Local Constitutions
68 Pages Posted: 2 Oct 2019 Last revised: 10 May 2021
Date Written: May 11, 2020
Abstract
Municipal charters are the forgotten constitutions of our federal system. Scholars generally understand our democracy to be governed by federal and state constitutions, but there is a third, almost entirely ignored, level of constitutional law and practice that lives at the local-government level, embodied in the charters that govern cities, counties, and towns. Engaging these foundational documents is critical. In an era of political gridlock and national polarization, with cities and other local governments increasingly grappling with policy concerns once considered state, federal, or even international responsibilities, the legal institutions that govern local democracy merit newfound scrutiny.
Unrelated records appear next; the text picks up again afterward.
Computed values

1. hexagonal Mg₃BN₃ (#176): PBEsol (remark: without LO-TO splitting) highest zone-center phonon 1010 cm-1
2. TlRhF6 (R-3): N12 (remark: doubtful: it includes the strain energy of another functional's geometry) formation energy -1.7 eV/atom
3. trigonal Ga₃AlAsSb₃ (#156), -1% uniaxial strain along [11-20]: MVS computed band gap 0.4 eV
4. KTaO3 (Pm-3m): LDA mean electronic relative permittivity 5.471, long-wavelength refractive index (mean over directions) 2.339, birefringence (extraordinary less ordinary index) 0.000 [measured: electronic permittivity = 4.3 (single crystal, infrared reflectivity), refractive index = 2.24 (cubic, single crystal, at 623 nm)]
5. orthorhombic Al₃PAsSb (#21): PBEsol (remark: doubtful) mean electronic relative permittivity 10.18, mean lattice thermal conductivity at 300 K 24.87 W/(m K), mean lattice thermal conductivity at 300 K with a single isotope of each element 25.13 W/(m K), long-wavelength refractive index (mean over directions) 3.190
6. tetragonal Ca₂Pd (#139): WC+SOC mean Fermi velocity 4.780 10⁵ m/s
7. orthorhombic HfTi₃Zr₄N₂ (#69): r2SCAN density 7.007 g/cm³, mean distance to the nearest neighbour 2.341 Å, lattice constant a 8.343 Å, lattice constant b 8.742 Å, lattice constant c 9.293 Å, mean distance from Hf to its 2 nearest neighbours 2.249 Å
8. full-Heusler TiFe2Ge (Fm-3m), on the lattice of TiFe2Si: LDA largest spin moment on one atom 0.000 μB
9. tetragonal BeS (#129), on the lattice of BeSe: r2SCAN+D3(BJ) mean distance to the nearest neighbour 2.152 Å, mean distance from the S site to its 4 nearest neighbours 2.152 Å
10. tetragonal ordered Sn₀.₁₂₅Si₀.₈₇₅ (#121): M11 computed smallest direct gap 5.166 eV
11. wurtzite GaN, +2% biaxial strain in the (10-10) plane: AM05 computed band gap 1.6 eV [measured: unstrained GaN (P63mc): band gap = 3.39 eV (300 K)]
12. cubic FeIr₇ (#225), at 10 GPa: r2SCAN (remark: not the ground state; without LO-TO splitting) highest zone-center phonon 228 cm-1
13. Pt2Ge (I4/mmm): PBEsol resistivity from phonons at 300 K (in the basal plane) 7.023 μΩ cm, resistivity from phonons at 300 K (along c) 4.596 μΩ cm, electron-phonon coupling constant λ 0.276, electrons' mean free path at 300 K 23.24 nm
14. C15 ZrCo₂: PBEsol+DMFT largest lasting moment of a d shell in the paramagnet 0.222 μB, largest instantaneous moment of a d shell 1.479 μB, mass enhancement of the quasiparticles 1.411
15. monoclinic ordered Ga₂Te₂.₅S₀.₅ (#8): HSE06 (remark: doubtful: it includes the strain energy of another functional's geometry) energy of mixing from Ga2S3 and Ga2Te3 in the I41md structure -0.763 meV/atom
16. monoclinic KAsF₄ (#5): G0W0+BSE binding energy of the lowest direct exciton 2.234 eV, energy of the lowest bright exciton 6.330 eV, refractive index at 589 nm with excitons 1.507
17. triclinic Ba₄BiAs₃O₁₀ (#1): r2SCAN formation energy -2.2 eV/atom
18. cubic Ag (#225), +3% biaxial strain in the (111) plane, other dimensions held: r2SCAN resistivity at 300 K 2 μΩ cm [measured: unstrained Ag (Fm-3m): resistivity = 1.6 μΩ cm (bulk)]
19. HgBe3S2Se2 (Pmm2), +1.6% biaxial strain in the (001) plane: LAK computed smallest direct gap 1.989 eV
20. rhombohedral AlBP₂ (#160), +1.2% shear strain between [1-100] and [0001]: HSE06 computed smallest direct gap 2.395 eV
21. monoclinic Ag₂ZnSiSe₂S₂ (#7): PBEsol formation energy -0.4 eV/atom
22. orthorhombic PtRh₂Al₄ (#65): PBEsol resistivity at 300 K 12 μΩ cm
23. tetragonal Nb₄N₅ (#87), -0.8% biaxial strain in the (001) plane: r2SCAN lattice constant a 6.828 Å, lattice constant c 4.293 Å, density 7.329 g/cm³, mean distance to the nearest neighbour 2.107 Å, shortest distance from Nb to its first shell of neighbours 2.070 Å, longest distance from Nb to its first shell of neighbours 2.205 Å [measured: unstrained Nb4N5 (I4/m): a = 6.853, c = 4.27 Å (powder)]
24. orthorhombic Nb₅Ni (#65), +2% biaxial strain in the (001) plane: MACE-MPA-0 (machine-learned potential) volume 17 Å³/atom [measured: unstrained Nb5Ni (Fd-3m): volume = 16.44 Å³/atom (diffraction)]
25. tetragonal Ti₅Rh (#123): PET-OMAD-S (machine-learned potential) shear modulus (Hill average) 40.87 GPa, Young's modulus (Hill average) 109.9 GPa, elastic constant C11 172.9 GPa, elastic constant C12 96.77 GPa, elastic constant C13 96.68 GPa, elastic constant C33 139.9 GPa
26. TiMoRu3Ir3 (P4mm): PBEsol formation energy -0.3 eV/atom
27. tetragonal Rb₂MgSiSe₄ (#121): r2SCAN volume 29 Å³/atom
28. tetragonal CaZr₂Ir₂ (#139), +1.5% biaxial strain in the (001) plane: rev-vdW-DF2 density of states within about 0.2 eV of the Fermi level 0.749 states/eV per atom, energy relative to the unstrained cell 4.828 meV/atom, mean in-plane stress, positive in tension 2.211 GPa
29. monoclinic Cd₂HgSe₂S (#8): r2SCAN density 6.106 g/cm³, mean distance to the nearest neighbour 2.597 Å, lattice constant a 15.85 Å, lattice constant b 4.294 Å, lattice constant c 10.20 Å, β of the conventional cell 105.4 °
30. trigonal Ta₂TiCo₉ (#164), +3% biaxial strain in the (0001) plane: HSE06 density of states within about 0.4 eV of the Fermi level 0.275 states/eV per atom, energy relative to the unstrained cell 34.80 meV/atom, mean in-plane stress, positive in tension 15.23 GPa
31. ZrZn (Pm-3m): HSE06 (remark: doubtful) computed band gap 0.3 eV
32. cubic BeCd₃Te₄ (#215): PBEsol highest zone-centre vibration of the computed cell 403.1 cm⁻¹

Although municipal charters serve many of the functions that constitutions perform at other levels of government—delineating public institutions and articulating areas of “higher” law—legal scholars rarely take them seriously as constitutional texts. This Article argues that foregrounding the constitutional nature of municipal charters provides new theoretical insights into local governance and the role that local governments play in our political order. Like the federal Constitution, charters can be a locus for constitutional meaning and civic identity, rendering fundamental choices about governmental structure, political process, and individual rights more salient and doctrinally significant.
Understanding municipal charters as constitutions, in turn, carries important normative implications. Properly framed, charters can reinforce the contested nature of local governments as democratic polities rather than administrative arms of the states, at a time when the democratic underpinnings of localism are under strain. Improving charter constitutionalism can also serve a legitimating function for cities and other local governments, furthering rule-of-law values such as transparency and stability.
This newfound recognition of the conceptual and normative potential of municipal charters, finally, suggests pathways for reforming the law and practice surrounding these instruments—reform that is vitally urgent. The Article thus proposes pragmatic innovations in how state and local governments approach charters, emphasizing the importance of inclusive process in ratifying and amending charters at what are, ultimately, vital local constitutional moments.